Pi is an irrational number, meaning it has an infinite number of nonrepeating decimal places. But it turns out, NASA scientists need only a small slice of pi — the first 15 decimal places — to solve most of their math problems. And even when working out problems on the most mind-bending cosmic scales, they never need more than a few dozen extra digits.

You may remember pi from school. It’s the ratio between a circle’s diameter (the distance between opposite points) and circumference (the distance around the edge). Simply put, pi is equal to the circumference of a circle divided by its diameter, which means you can figure out the circumference of any circle if you know its diameter or radius (half the diameter) and pi, which is most commonly abbreviated as 3.14 — which is why Pi Day is celebrated on March 14.

We currently know the first 62.8 trillion digits of pi , thanks to a supercomputer that crunched the number for more than 100 days. But after that, pi’s decimal places are a complete mystery to us.

However, you need to memorize only the first few decimals of pi for most real-world applications. And even if you’re a NASA scientist, you can get away with knowing just 15, especially if you’re only studying our solar system . (With 15 decimal places, pi looks like this: 3.141592653589793.)
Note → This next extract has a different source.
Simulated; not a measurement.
{"material": "amorphous Zr₀.₇Al₀.₃O₁.₅₉N₀.₁₈ on GaN", "family": "amorphous insulators on GaN and silicon carbide", "design": {"channel": "GaN", "host": "Zr", "guest": "Al", "share": 0.3, "nitrogen": 0.1}, "what": "one cell of amorphous Zr₀.₇Al₀.₃O₁.₅₉N₀.₁₈", "formula": "Al12Zr28N8O62", "method": "Quenched from the melt with the learned potential PET-MAD, which also gave the vibrations, and relaxed with its cell in r²SCAN (our DFT code). The gap with vibrations is from one snapshot, so its difference from the gap at rest is noisy. A gap is at Γ. It passes over one filled level for every 20 anions, and up to as many empty ones that are spread over fewer than ten atoms. The optical permittivity is from r²SCAN in VASP.", "check_against_measurements": {"summary": "Barriers for holes were compared with 18 photoemission values from three groups, mostly of simple oxides on GaN. A change of insulator within one group's values was 0.63 eV off, against 1.03 eV for predicting no change, but among the metal oxides alone it was hardly better than predicting no change. Barriers for electrons failed the same check (1.6 eV off, no better than no change), and oxynitrides, the interface's own dipole and the other properties are unchecked.", "properties": {"barrier for holes": {"bar": "missed, with an error in a change of 0.63 eV, where 0.5 was allowed and predicting no change gives 1.03", "least_change_taken_as_resolved": "0.65 eV"}}, "failed": {"barrier for electrons": "an error in a change of 1.63 eV, against a bar of 0.50 and 1.60 for predicting no change"}}, "known_limit": "Against 12 measured cases on GaN and SiC, ten of this method's conduction edges were within about 0.8 eV, as often high as low. MgO's was about 3 eV too low, and that of an oxide of Al and Ti 1.5 eV too high. So a change in the barrier for electrons between insulators was no better than predicting none.", "caveats": ["By our own rule, a cell is partly crystallised if its cations' strongest Bragg peak is over half a perfect crystal's. Glassy ones have 0.15 to 0.4 of it, and some lie between.", "The hybrid's gaps of these glasses can miss those of real films by about 2 eV either way. Silica's is 9.9 eV against a measured 8.9 (Afanas'ev and Stesmans, 2000), and MgO's barriers on GaN are 2.3 eV for holes and 0.1 for electrons, against a measured 1.2 and 2.8 (Supardan and colleagues, 2019)."], "quench_ps": 13.8, "partly_crystallised": false, "density_g_cm3": 4.619, "optical_permittivity_zz": 4.302, "gap_ev": {"r2scan": 3.947, "hse06": 4.883, "dielectric_dependent_pbe0": 5.49, "dielectric_dependent_pbe0_with_vibrations": 5.231}, "cations": {"Al": {"anions_around": 4.25, "median_bond_angstrom": 1.776}, "Zr": {"anions_around": 6.286, "median_bond_angstrom": 2.153}}, "largest_force_left_ev_angstrom": 0.023, "structure_from_learned_potential": {"lattice_angstrom": [[11.285, 0.0, 0.0], [0.0, 11.285, 0.0], [0.0, 0.0, 11.285]], "sites_fractional": [["O", 0.5069, 0.1179, 0.0146], ["O", 0.0971, 0.6213, 0.3771], ["O", 0.6262, 0.6396, 0.2367], ["O", 0.4081, 0.9102, 0.0882], ["O", 0.4956, 0.7974, 0.5861], ["Al", 0.6396, 0.5416, 0.6892], ["O", 0.0017, 0.4586, 0.4884], ["O", 0.6737, 0.3106, 0.082], ["O", 0.6583, 0.1986, 0.4699], ["Zr", 0.6532, 0.3826, 0.906], ["N", 0.9691, 0.068, 0.1266], ["Al", 0.9932, 0.9182, 0.4779], ["O", 0.1839, 0.1601, 0.7203], ["O", 0.2676, 0.2531, 0.1301], ["Zr", 0.0066, 0.4589, 0.303], ["O", 0.4073, 0.0914, 0.2563], ["Al", 0.1766, 0.5883, 0.7697], ["Zr", 0.4143, 0.563, 0.9324], ["Zr", 0.3233, 0.2849, 0.2974], ["Zr", 0.2661, 0.163, 0.5508], ["Zr", 0.7532, 0.0576, 0.5223], ["O", 0.8467, 0.3504, 0.9271], ["O", 0.2036, 0.3697, 0.6166], ["Zr", 0.5796, 0.4635, 0.1741], ["O", 0.5623, 0.5311, 0.8259], ["O", 0.2641, 0.4502, 0.9574], ["O", 0.2251, 0.9725, 0.9654], ["O", 0.8818, 0.8394, 0.2374], ["O", 0.316, 0.1878, 0.9137], ["O", 0.3401, 0.5509, 0.4569], ["O", 0.91, 0.8238, 0.7583], ["Zr", 0.0313, 0.7506, 0.2548], ["O", 0.6972, 0.4575, 0.3493], ["O", 0.8198, 0.0917, 0.6859], ["N", 0.772, 0.8446, 0.965], ["O", 0.9709, 0.419, 0.1202], ["Zr", 0.0296, 0.1174, 0.3107], ["Zr", 0.079, 0.8092, 0.7014], ["Zr", 0.703, 0.6867, 0.9183], ["O", 0.7669, 0.0909, 0.9723], ["Zr", 0.3899, 0.9178, 0.6453], ["O", 0.2168, 0.1502, 0.3687], ["O", 0.7372, 0.4302, 0.7371], ["O", 0.7071, 0.6796, 0.7294], ["O", 0.0932, 0.2732, 0.96], ["Zr", 0.9111, 0.4659, 0.7711], ["O", 0.8826, 0.5814, 0.9105], ["Zr", 0.4587, 0.156, 0.8148], ["Zr", 0.5827, 0.3502, 0.4361], ["O", 0.6275, 0.9495, 0.4353], ["O", 0.3839, 0.2952, 0.4869], ["N", 0.9653, 0.7718, 0.5318], ["O", 0.7151, 0.5318, 0.0403], ["Zr", 0.5588, 0.9959, 0.2791], ["Al", 0.1332, 0.6997, 0.0082], ["N", 0.9015, 0.0449, 0.4297], ["Zr", 0.2713, 0.5925, 0.3018], ["Zr", 0.9361, 0.1798, 0.9842], ["Al", 0.6495, 0.1598, 0.0585], ["O", 0.0763, 0.1937, 0.5227], ["O", 0.4182, 0.101, 0.643], ["O", 0.0954, 0.4614, 0.8012], ["Zr", 0.3633, 0.8554, 0.9252], ["Zr", 0.3359, 0.0933, 0.0707], ["O", 0.2325, 0.7682, 0.2638], ["Zr", 0.1575, 0.3959, 0.083], ["O", 0.1414, 0.6481, 0.6298], ["N", 0.9762, 0.053, 0.8613], ["O", 0.6376, 0.869, 0.1804], ["Zr", 0.8175, 0.9645, 0.8277], ["Al", 0.7399, 0.6124, 0.3435], ["O", 0.4622, 0.9624, 0.8152], ["O", 0.0647, 0.822, 0.0787], ["Al", 0.8627, 0.4764, 0.0261], ["O", 0.1126, 0.6009, 0.1293], ["O", 0.717, 0.6913, 0.4792], ["O", 0.2949, 0.9779, 0.4995], ["Zr", 0.7993, 0.94, 0.1214], ["Al", 0.023, 0.6174, 0.5268], ["Zr", 0.0034, 0.122, 0.6867], ["Al", 0.8306, 0.7417, 0.6324], ["Al", 0.0578, 0.3406, 0.5665], ["Zr", 0.2169, 0.3126, 0.8153], ["O", 0.3875, 0.3209, 0.7457], ["O", 0.0678, 0.9684, 0.6119], ["O", 0.6143, 0.23, 0.8367], ["O", 0.1928, 0.0235, 0.1808], ["Al", 0.0974, 0.9743, 0.0634], ["O", 0.0886, 0.9147, 0.3533], ["N", 0.1955, 0.4233, 0.2699], ["Zr", 0.2765, 0.9385, 0.3191], ["O", 0.4121, 0.5849, 0.1764], ["N", 0.4929, 0.3477, 0.2807], ["O", 0.9812, 0.2815, 0.3106], ["O", 0.9071, 0.5925, 0.6474], ["Al", 0.6327, 0.816, 0.5222], ["O", 0.4421, 0.8551, 0.3105], ["O", 0.9685, 0.3049, 0.691], ["O", 0.5001, 0.4294, 0.0119], ["O", 0.3302, 0.5606, 0.756], ["Zr", 0.3654, 0.4558, 0.6038], ["O", 0.6902, 0.0846, 0.1914], ["O", 0.5504, 0.4725, 0.5786], ["Zr", 0.4995, 0.7515, 0.1583], ["O", 0.1023, 0.6973, 0.8544], ["O", 0.2878, 0.6988, 0.9785], ["O", 0.8894, 0.6035, 0.2885], ["O", 0.7393, 0.8842, 0.6182], ["O", 0.2643, 0.8437, 0.746], ["N", 0.522, 0.719, 0.9741]]}, "structure_after_r2scan": {"lattice_angstrom": [[11.355, 0.131, -0.088], [0.131, 11.187, -0.238], [-0.088, -0.238, 11.277]], "sites_fractional": [["O", 0.5077, 0.1205, 0.0125], ["O", 0.099, 0.6259, 0.3756], ["O", 0.6299, 0.6437, 0.2436], ["O", 0.4061, 0.912, 0.0878], ["O", 0.493, 0.7936, 0.5845], ["Al", 0.6392, 0.5366, 0.689], ["O", 0.0086, 0.4603, 0.4858], ["O", 0.6759, 0.315, 0.0817], ["O", 0.6373, 0.1686, 0.4328], ["Zr", 0.6567, 0.3818, 0.9036], ["N", 0.9714, 0.0708, 0.1274], ["Al", 0.9919, 0.916, 0.4793], ["O", 0.1774, 0.1605, 0.7159], ["O", 0.268, 0.2542, 0.1297], ["Zr", 0.009, 0.4595, 0.3025], ["O", 0.4122, 0.1025, 0.2553], ["Al", 0.1747, 0.5871, 0.7668], ["Zr", 0.4135, 0.56, 0.9305], ["Zr", 0.3248, 0.2849, 0.299], ["Zr", 0.2695, 0.1675, 0.5541], ["Zr", 0.7478, 0.0525, 0.5232], ["O", 0.8479, 0.3506, 0.9255], ["O", 0.2076, 0.361, 0.6048], ["Zr", 0.5798, 0.4688, 0.1749], ["O", 0.5595, 0.5251, 0.8214], ["O", 0.2648, 0.4489, 0.9581], ["O", 0.2227, 0.9732, 0.9687], ["O", 0.8839, 0.8394, 0.231], ["O", 0.3148, 0.1832, 0.9121], ["O", 0.3395, 0.5502, 0.4631], ["O", 0.9072, 0.8215, 0.7611], ["Zr", 0.0339, 0.7522, 0.2523], ["O", 0.6975, 0.4532, 0.35], ["O", 0.8114, 0.099, 0.6862], ["N", 0.768, 0.8495, 0.9615], ["O", 0.9717, 0.4183, 0.1198], ["Zr", 0.0316, 0.118, 0.3197], ["Zr", 0.0749, 0.811, 0.7051], ["Zr", 0.7017, 0.6893, 0.9193], ["O", 0.7685, 0.0926, 0.9746], ["Zr", 0.3818, 0.9124, 0.6462], ["O", 0.222, 0.1552, 0.3727], ["O", 0.7398, 0.4267, 0.7355], ["O", 0.7055, 0.676, 0.7317], ["O", 0.0922, 0.2752, 0.9559], ["Zr", 0.9113, 0.469, 0.77], ["O", 0.8846, 0.5828, 0.9158], ["Zr", 0.4594, 0.1522, 0.818], ["Zr", 0.5847, 0.3431, 0.4272], ["O", 0.6378, 0.9319, 0.4339], ["O", 0.3952, 0.2912, 0.4861], ["N", 0.9601, 0.7725, 0.5336], ["O", 0.7154, 0.5353, 0.0402], ["Zr", 0.5678, 0.0157, 0.2925], ["Al", 0.135, 0.6987, 0.0069], ["N", 0.8987, 0.047, 0.4401], ["Zr", 0.2765, 0.5935, 0.3064], ["Zr", 0.937, 0.1809, 0.9848], ["Al", 0.6492, 0.1633, 0.0584], ["O", 0.0753, 0.1871, 0.5168], ["O", 0.418, 0.0939, 0.6439], ["O", 0.0965, 0.4593, 0.7933], ["Zr", 0.3634, 0.8502, 0.9239], ["Zr", 0.3384, 0.093, 0.0697], ["O", 0.2372, 0.7691, 0.2696], ["Zr", 0.1584, 0.3988, 0.0813], ["O", 0.1399, 0.6479, 0.6296], ["N", 0.9712, 0.057, 0.8528], ["O", 0.6388, 0.8792, 0.1838], ["Zr", 0.8132, 0.9674, 0.8224], ["Al", 0.7419, 0.6086, 0.3493], ["O", 0.4568, 0.9578, 0.8163], ["O", 0.0703, 0.8233, 0.0823], ["Al", 0.8631, 0.479, 0.0275], ["O", 0.1122, 0.6014, 0.1242], ["O", 0.7212, 0.6861, 0.4902], ["O", 0.289, 0.9762, 0.5012], ["Zr", 0.7977, 0.9445, 0.1204], ["Al", 0.0237, 0.6194, 0.5241], ["Zr", 0.9945, 0.1237, 0.6787], ["Al", 0.8283, 0.7373, 0.633], ["Al", 0.0588, 0.3383, 0.5605], ["Zr", 0.2166, 0.3094, 0.816], ["O", 0.384, 0.3131, 0.7451], ["O", 0.0668, 0.9657, 0.6138], ["O", 0.615, 0.2264, 0.8361], ["O", 0.1953, 0.0277, 0.1869], ["Al", 0.101, 0.9753, 0.07], ["O", 0.0853, 0.9168, 0.3545], ["N", 0.1968, 0.4266, 0.2693], ["Zr", 0.2793, 0.9417, 0.3208], ["O", 0.4168, 0.593, 0.1826], ["N", 0.4893, 0.3577, 0.2797], ["O", 0.9808, 0.2828, 0.3138], ["O", 0.9091, 0.5911, 0.6473], ["Al", 0.6309, 0.8121, 0.5293], ["O", 0.4472, 0.8711, 0.3104], ["O", 0.9643, 0.3082, 0.6784], ["O", 0.5028, 0.4307, 0.0101], ["O", 0.3269, 0.5553, 0.7562], ["Zr", 0.3691, 0.4503, 0.6023], ["O", 0.6907, 0.0926, 0.191], ["O", 0.5519, 0.4659, 0.5757], ["Zr", 0.5045, 0.7614, 0.1635], ["O", 0.1001, 0.6976, 0.8546], ["O", 0.2874, 0.6974, 0.9786], ["O", 0.8883, 0.6014, 0.294], ["O", 0.7332, 0.8862, 0.6309], ["O", 0.2615, 0.8398, 0.7478], ["N", 0.5195, 0.7187, 0.9745]]}, "run_times": ["r²SCAN and HSE06 on the channel's crystal in our DFT code (4 atoms): 11 s on 16 vCPUs (Intel Xeon).", "melt, quench and vibrations of the glass with PET-MAD, 6 runs (110 atoms): 2,106 to 2,464 s each on 4 vCPUs (AMD EPYC).", "r²SCAN relaxation of the glass in our DFT code, 6 runs (110 atoms): 130 to 495 s each on 16 vCPUs (AMD EPYC, Intel Xeon).", "levels of the glass in our DFT code, once with HSE06 and twice with dielectric-dependent PBE0, 6 runs (110 atoms): 239 to 663 s each on 16 vCPUs (AMD EPYC, Intel Xeon).", "melt and quench of the insulator on the channel with PET-MAD, 10 runs (287 atoms): 683 to 1,564 s each on 16 vCPUs (AMD EPYC, Intel Xeon).", "r²SCAN relaxation of the stack in our DFT code, 10 runs (377 atoms): 298 to 596 s each on 16 vCPUs (AMD EPYC, Intel Xeon)."]}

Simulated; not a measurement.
{"formula": "Cr3RhS6", "space_group": "R-3", "property": "magnetic ground state among collinear orders", "method": {"name": "r²SCAN", "program": "dft", "known_error": "On insulators without a U in our tests, it told rightly whether a magnet has a net moment or is an antiferromagnet in 124 of 135, missed measured ordered moments by 0.4 μB on average, and gave an order to 9 of 22 that really have none. Its competing phases and elements may have used one too. Put on one zero, their energies agreed within 0.13 meV per atom in nine of ten, but about one magnetic run in fifty ended in another state."}, "notes": ["The moments are spins alone, and a site's is that within a sphere whose radius is about 0.4 of its atom's shortest bond.", "A label such as Cr1 counts that element's sites, in the structure's order."], "caution": "Some of these results are doubtful; see the notes after them.", "structure": {"cell": {"a": 5.936, "c": 16.8}, "sites": [["Cr", "3a", 0, 0, 0], ["Cr", "6c", 0, 0, 0.3223], ["Rh", "3b", 0, 0, 0.5], ["S", "18f", 0.0111, 0.3531, 0.2537]], "relaxed_in": "r²SCAN", "starting_structure": "a calculated one from the Alexandria database"}, "values": {"magnetic_order": "ferrimagnetic", "kind_of_order_is_decided_in_this_method": true, "net_moment_μB_per_formula_unit": 3.0, "magnetisation_T": 0.2, "site_moments_μB": {"Cr1": -2.6, "Cr2": 2.64, "Rh": 0.1}, "list_of_orders": [{"order": "the ground state's order (spins opposed in all of the Cr1–Cr2 pairs at 3.48 Å and all at 5.33 Å)", "energy_meV_per_magnetic_atom": -15.1}, {"order": "spins opposed in all of the Cr1–Cr2 pairs at 3.48 Å and none at 5.33 Å", "energy_meV_per_magnetic_atom": -11.1}, {"order": "spins opposed in none of the Cr1–Cr2 pairs at 3.48 Å and all at 5.33 Å", "energy_meV_per_magnetic_atom": -6.7}, {"order": "parallel spins", "energy_meV_per_magnetic_atom": 0}]}, "ground_state": {"method": "r²SCAN", "program": "dft", "energy_above_hull_meV_per_atom": 30}, "notes_on_the_results": {"notes": ["By their coarse meshes of k-points, the list's energies can be several meV off.", "Spins are opposed in all of the Cr1–Cr2 pairs at 3.43 Å and in none of the Cr2–Cr2 pairs at 3.45 Å.", "This is the lowest state found from 11 collinear starts. The list's distances and energies, per Cr, are from rougher runs with fewer k-points, on the structure relaxed from parallel spins. With the two compared states relaxed and with the full k-points, this state lies 26 meV per Cr below parallel spins. The list leaves out further states, from +2.1 up.", "Without a U, the gap in r²SCAN of a compound with moments on an open d shell can be several times too narrow."]}}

The reason scientists don’t need to bother including any more digits in their calculations is that the numbers they are using, even at planetary or stellar scales, are too small for additional decimal places to have any real effect on the output value, according to NASA’s Jet Propulsion Laboratory .

Related: The universe would not make sense without mathematics

The circumference of Earth barely changes after 16 digits of pi. (Image credit: Shutterstock)
Take our planet: Earth has a diameter of around 7,900 miles (12,700 kilometers), which means its circumference is around 24,900 miles (40,100 km). If you were to calculate this exact circumference with the first 16 digits of pi (the number three followed by 15 decimal places) and a more accurate version of pi with hundreds of decimal places, the difference between the two answers would be around 300 times less than the width of a human hair, according to NASA.

The error gets greater the larger the number you use. But for most practical calculations NASA scientists need to make, the difference is still negligible.

The Voyager 1 probe is around 15 billion miles from Earth. (Image credit: Shutterstock)
For example, the Voyager 1 probe , which is now in interstellar space, is currently more than 15 billion miles (24 billion km) from Earth. If you wanted to calculate the circumference of a circle with this distance as the radius, the difference between using the first 16 digits of pi compared with hundreds of digits would be less than the width of a little finger, according to NASA.

However, some calculations still require more decimal places.

For example, if you wanted to calculate the circumference of a circle that encapsulated the known universe, the radius of that circle would be around 46 billion light-years — the distance light has traveled since the Big Bang when factoring in the expansion of the universe. In this case, you would need 38 decimals of pi to get a value with the same level of accuracy with which we can currently measure the width of an atom, according to NASA.